Just as important is how protected the downside is from here. Even if we assume no growth in store count and a decline in operating cash flows to a level not seen since the company had 40% fewer stores (approximately half the current cash flow levels) as well as elevated capital expenditures, a scenario highly unlikely to ever occur, we still only calculate a downside of approximately 20%.

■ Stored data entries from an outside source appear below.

DFT results

formula, space group, system, theory, computed electronic band gap [eV]
YTaGa, #129, -, HISS, 0.00
Ti6SnBi2, #189, lattice parameters set to Zr6SnBi2 values, HISS, 0.00
InCl, #225, -, hybrid DFT (HSE06), 2.19
LaHgSbS, #166, -3.6% isotropic strain within the (0001) plane, SOGGA11-X, 1.91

DFT results

| crystal | symmetry | case | method | remark | result | observed |
|---|---|---|---|---|---|---|
| triclinic Sr₆Si₄Sb₇Se | P-1 | dopant pair: middle | rev-vdW-DF2 | doubtful: it includes the strain energy of another functional's geometry | interaction energy of the pair (negative for attraction) 0.004 eV | - |
| (1 1 0) orthorhombic Ru₂CoCu surface | Pmmm | thickness t = 4.2 Å | PW91 | doubtful | density of states within about 0.2 eV of the Fermi level 1.330 states/eV per atom | - |
| Pb | - | (0001) film, about 15 Å thick, with Sn for the outermost Pb | DFT (PBEsol) | - | density of states within about 0.2 eV of the Fermi level 0.650 states/eV per atom | - |
| LiCoO2 | P63mc | (11-20) surface, 5.7 Å film | WC | - | work function 4.6 eV | LiCoO2 (R-3m): work function = 4.36 eV (p-type) |
| rhombohedral Sb₂SSeTe | R3m | sheet, N = 2 layers | r2SCAN+D4 | doubtful | ionization energy 6.0 eV | - |
| FeNiB | Fmmm | (110) surface, 5.3 Å film | DFT-LDA | doubtful: it includes the strain energy of another functional's geometry | surface energy 3.3 J/m² | - |
| orthorhombic ordered Hf₀.₅Ti₀.₅Si | Pmc2₁ | - | DFT-LDA | - | lattice constant a 3.665 Å; lattice constant b 10.10 Å; lattice constant c 6.632 Å | - |
| (0 1 0) orthorhombic Ca₂ZnSn surface | Amm2 | thickness t = 4.4 Å | DFT-LDA | - | work function 2.6 eV | - |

While not as direct as other potential investments and not the primary reason for the investment,  Bed Bath & Beyond Inc. (NASDAQ:BBBY) does offer a potential play on future housing growth. While BBBY continued to grow sales even through the recession, it did see a dip in operating margins that quickly rebounded. Housing has not come back as strongly as many predicted it would by this point, but it has recovered a great deal. As the economy and jobs continue to recover, millennials continue to obtain gainful employment or become more secure in their current jobs and purchase homes (or at least move out of mom’s basement into an apartment),  Bed Bath & Beyond Inc. (NASDAQ:BBBY) is likely to benefit to some degree.

Otherwise,  Bed Bath & Beyond Inc. (NASDAQ:BBBY) is a time arbitrage play, which means there is no concrete catalyst that will boost the stock price other than beating the lowered expectations over time. Our average purchase price is $59, and it is a moderate position size. As always, should the stock price drop further, we are ready to add to the investment.